Paul Paynter05 August 2016

BB30

Economics is exciting; exciting because it’s not about money or business, it’s about people. It’s the study of madness of crowds, their frothy exuberance and their hand-wringing despair.

Hawke’s Bay is enjoying an economic renaissance, or so it seems. Many prices for houses and rural land are up 30-40% on what would have been expected a year ago, with startlingly strong sales making newspaper headlines. “I don’t know what anything’s worth,” says Colliers agent Louise Wake. The market has been hot before, but never has it happened so quickly.

We have the highest retail sales growth and are ranked 3rd in the ASB’s Regional Economic Scoreboard, behind only BOP and Auckland. The rural industries that drive our province are all doing somewhere between OK and very well. It’s not often that sheep, beef, apples, cropping and wine have all been simultaneously profitable.

It’s great to feel the positive energy out there, but it’s also a good time to consider the lessons of history. Economics is a tale of booms, periods of consolidation and the occasional bust. The economy moves in ‘business cycles’ that change like the seasons.

The idea of economic seasons was popularised by Russian economist Nikolai Kondratiev in the 1920s. Before Stalin had him executed, Kondratiev talked about the economic seasons of spring, summer, autumn and winter. It’s a great way to remind ourselves that the future will not be like the present. A strange quirk of human nature is that we are easy lured into believing that if the economy is good, it will be good forever, and if the economy is bad, it will be bad forever.

Ups and downs

Primary industries in Hawke’s Bay and across New Zealand show us clearly that is not the case.

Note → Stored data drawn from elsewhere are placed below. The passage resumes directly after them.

Simulation summary

amorphous In-Ga-Zn oxide (In:Ga:Zn = 2:1:1), In atom (with a share of the trapped electrons; neighbours O at 2.16, 2.18, 2.19, 2.23 and 2.65 Å; nearest metal In at 2.83 Å; 5.0 Å from the defect) at interstitial H (charge -1; as a hydroxyl; nearest metals Zn at 2.3 Å, In at 2.6 Å, In at 2.7 Å, In at 3.0 Å and In at 3.0 Å) | DFT (r2SCAN) (remark: such values missed their lab check, which had only other elements; a learned potential made the glass; it may ionize in a larger cell; metals trap two of the electrons, and in HSE06 such forms are almost never as stable as charge +1; the sign means little, as η is near 1) | C_Q(¹¹⁵In): 216 MHz | electric field gradient asymmetry parameter: 0.86
non-crystalline In-Zn oxide of metal composition In:Zn = 1:1, In atom (neighbours O at 2.11, 2.12, 2.15, 2.19, 2.24 and 2.36 Å; nearest metal In at 3.12 Å; 2.94 Å from the defect) at interstitial H (charge +1; as a hydroxyl; nearest metals Zn at 2.5 Å, Zn at 2.5 Å, In at 2.8 Å, In at 2.9 Å and In at 3.1 Å) | DFT (r2SCAN) (remark: such values missed their lab check, which had only other elements; a learned potential made the glass) | C_Q(¹¹⁵In): 66 MHz | electric field gradient asymmetry parameter: 0.47
amorphous In-Ga-Zn oxide (In:Ga:Zn = 4:1:1), In atom (bonded to 5 O at 2.08 to 2.27 Å), defect-free, quenched sample 2 | HSE06 on r2SCAN geometries (remark: such values missed their lab check, which had only other elements; a learned potential made the glass) | C_Q(¹¹⁵In): -99 MHz
amorphous In-Ga-Zn oxide (In:Ga:Zn = 4:2:3), In atom (bonded to 5 O at 2.04 to 2.17 Å), defect-free, quenched sample 6 | DFT (r2SCAN) (remark: such values missed their lab check, which had only other elements; a learned potential made the glass) | C_Q(¹¹⁵In): -122 MHz | electric field gradient asymmetry parameter: 0.37
amorphous In-Ga oxide (In:Ga = 1:1), In atom (bonded to 5 O at 2.09 to 2.31 Å), defect-free, quenched sample 2 | r2SCAN with semicore states (remark: such values missed their lab check, which had only other elements; a learned potential made the glass) | C_Q(¹¹⁵In): -242 MHz
amorphous In-Ga-Zn oxide (In:Ga:Zn = 10:1:1), In atom (bonded to 6 O; 2.65 Å from the defect) at an O vacancy holding two H (charge +2; as one H on metal and a hydroxyl; the missing O was bonded to 4 In; nearest metals In at 2.1 Å, In at 2.2 Å, In at 2.3 Å, In at 2.3 Å and In at 3.4 Å) | LAK on r2SCAN geometries (remark: such values missed their lab check, which had only other elements; a learned potential made the glass) | C_Q(¹¹⁵In): 194 MHz
non-crystalline In-Zn oxide of metal composition In:Zn = 2:1, In atom (bonded to 5 O; to 6 O without the defect; 2.24 Å from the defect) at an O vacancy holding one H (charge -1; as H on metal; the missing O was bonded to 3 In and 1 Zn; nearest metals Zn at 1.8 Å, In at 1.8 Å, In at 2.2 Å, Zn at 2.9 Å and In at 3.2 Å) | LAK on r2SCAN geometries (remark: such values missed their lab check, which had only other elements; a learned potential made the glass; it may ionize in a larger cell; metals trap two of the electrons, and in HSE06 such forms are almost never as stable as charge +1) | C_Q(¹¹⁵In): 256 MHz
a-InGaZnO4 obtained at a quenching rate of 270 K ps⁻¹, In atom (neighbours O at 2.11, 2.19, 2.21, 2.23 and 2.41 Å; H at 1.76 Å; nearest metal Ga at 3.01 Å; 1.76 Å from the defect) at interstitial H (charge -1; as H on metal; nearest metals In at 1.8 Å, In at 2.8 Å, Zn at 3.1 Å, Ga at 3.1 Å and Zn at 3.3 Å) | HSE06 on r2SCAN geometries (remark: such values missed their lab check, which had only other elements; a learned potential made the glass; usually not the lowest form at this charge) | C_Q(¹¹⁵In): -337 MHz | electric field gradient asymmetry parameter: 0.21
amorphous oxide with a metal composition of In:Ga:Zn = 5:1:6, In atom (with a share of the trapped electrons; neighbours O at 2.10, 2.12 and 2.15 Å; nearest metal Zn at 2.91 Å; 3.0 Å from the defect) at interstitial H (charge -1; as a hydroxyl; nearest metals In at 2.5 Å, In at 2.6 Å, Zn at 2.6 Å, Zn at 2.7 Å and In at 2.9 Å) | DFT (r2SCAN) (remark: such values missed their lab check, which had only other elements; a learned potential made the glass; it may ionize in a larger cell; metals trap two of the electrons, and in HSE06 such forms are almost never as stable as charge +1; includes a lasting rearrangement of the glass) | C_Q(¹¹⁵In): 307 MHz | electric field gradient asymmetry parameter: 0.28
amorphous oxide with a metal composition of In:Ga:Zn = 1:3:2, In atom (bonded to 5 O; 2.68 Å from the defect) at interstitial H (charge +1; as a hydroxyl; nearest metals Ga at 2.3 Å, Zn at 2.7 Å, In at 2.7 Å, Ga at 2.9 Å and In at 2.9 Å) | LAK on r2SCAN geometries (remark: such values missed their lab check, which had only other elements; a learned potential made the glass) | C_Q(¹¹⁵In): 295 MHz
amorphous In2O3 (a-In2O3), In atom (bonded to 6 O at 2.19 to 2.26 Å), melt-quench model no. 3, without defects | LAK on r2SCAN geometries (remark: such values missed their lab check, which had only other elements; a learned potential made the glass) | C_Q(¹¹⁵In): -84 MHz
amorphous oxide with a metal composition of In:Ga:Zn = 2:1:3, In atom (bonded to 5 O; to 6 O without the defect; 2.10 Å from the defect) at an O vacancy (charge 0; the missing O was bonded to 2 In and 1 Zn; nearest metals Zn at 1.7 Å, In at 1.9 Å, In at 2.1 Å, In at 3.3 Å and Zn at 3.5 Å) | LAK on r2SCAN geometries (remark: such values missed their lab check, which had only other elements; a learned potential made the glass; it may ionize in a larger cell) | C_Q(¹¹⁵In): 285 MHz
amorphous In-Ga-Zn oxide (In:Ga:Zn = 1:2:1), In atom (bonded to 6 O; 3.85 Å from the defect) at an O vacancy (charge 0; the missing O was bonded to 1 In, 2 Ga and 1 Zn; nearest metals In at 1.4 Å, Ga at 1.8 Å, Zn at 2.5 Å, Ga at 2.5 Å and Ga at 3.5 Å) | HSE06 on r2SCAN geometries (remark: such values missed their lab check, which had only other elements; a learned potential made the glass) | C_Q(¹¹⁵In): 83 MHz
amorphous oxide with a metal composition of In:Ga:Zn = 5:1:3, In atom (bonded to 6 O at 2.12 to 2.44 Å), melt-quench model no. 2, without defects | HSE06 on r2SCAN geometries (remark: such values missed their lab check, which had only other elements; a learned potential made the glass) | C_Q(¹¹⁵In): -190 MHz
amorphous In-Ga-Zn oxide (In:Ga:Zn = 2:2:1), In atom (with a share of the trapped electrons; neighbours O at 2.13, 2.22 and 2.32 Å; nearest metal In at 2.77 Å; 4.4 Å from the defect) at interstitial H (charge -1; as a hydroxyl; nearest metals In at 2.5 Å, In at 2.7 Å, Ga at 2.8 Å, In at 2.8 Å and In at 2.9 Å) | LAK on r2SCAN geometries (remark: such values missed their lab check, which had only other elements; a learned potential made the glass; metals trap two of the electrons, and in HSE06 such forms are almost never as stable as charge +1) | C_Q(¹¹⁵In): -336 MHz | electric field gradient asymmetry parameter: 0.43
amorphous oxide with a metal composition of In:Ga:Zn = 3:1:2, In atom (bonded to 6 O; 3.92 Å from the defect) at an O vacancy holding two H (charge 0; as two H on metals; the missing O was bonded to 2 In, 1 Ga and 1 Zn; nearest metals In at 2.1 Å, In at 2.1 Å, Ga at 2.3 Å, Zn at 2.8 Å and Ga at 3.3 Å) | DFT (r2SCAN) (remark: such values missed their lab check, which had only other elements; a learned potential made the glass; includes a lasting rearrangement of the glass) | C_Q(¹¹⁵In): 248 MHz | electric field gradient asymmetry parameter: 0.63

Most notable right now are the woes of the dairy industry. In three short years the Whole Milk Powder prices have fallen from just over US$5000/T to just over US$2000/T. Record breaking prosperity caused the dairy industry here to ramp up production. The only problem was that producers in other countries also like the idea of loads of cash sloshing around in their bank accounts and also started to produce more. This downturn might be worse than most, but the dairy industry has seen plenty before.

Another industry making headlines is kiwifruit, with returns for the new G3 ‘Sungold’ variety of up to $70,000/hectare, driving orchard prices to more than $500,000/ hectare. “The land prices are justified by the earnings,” a banker recently told me.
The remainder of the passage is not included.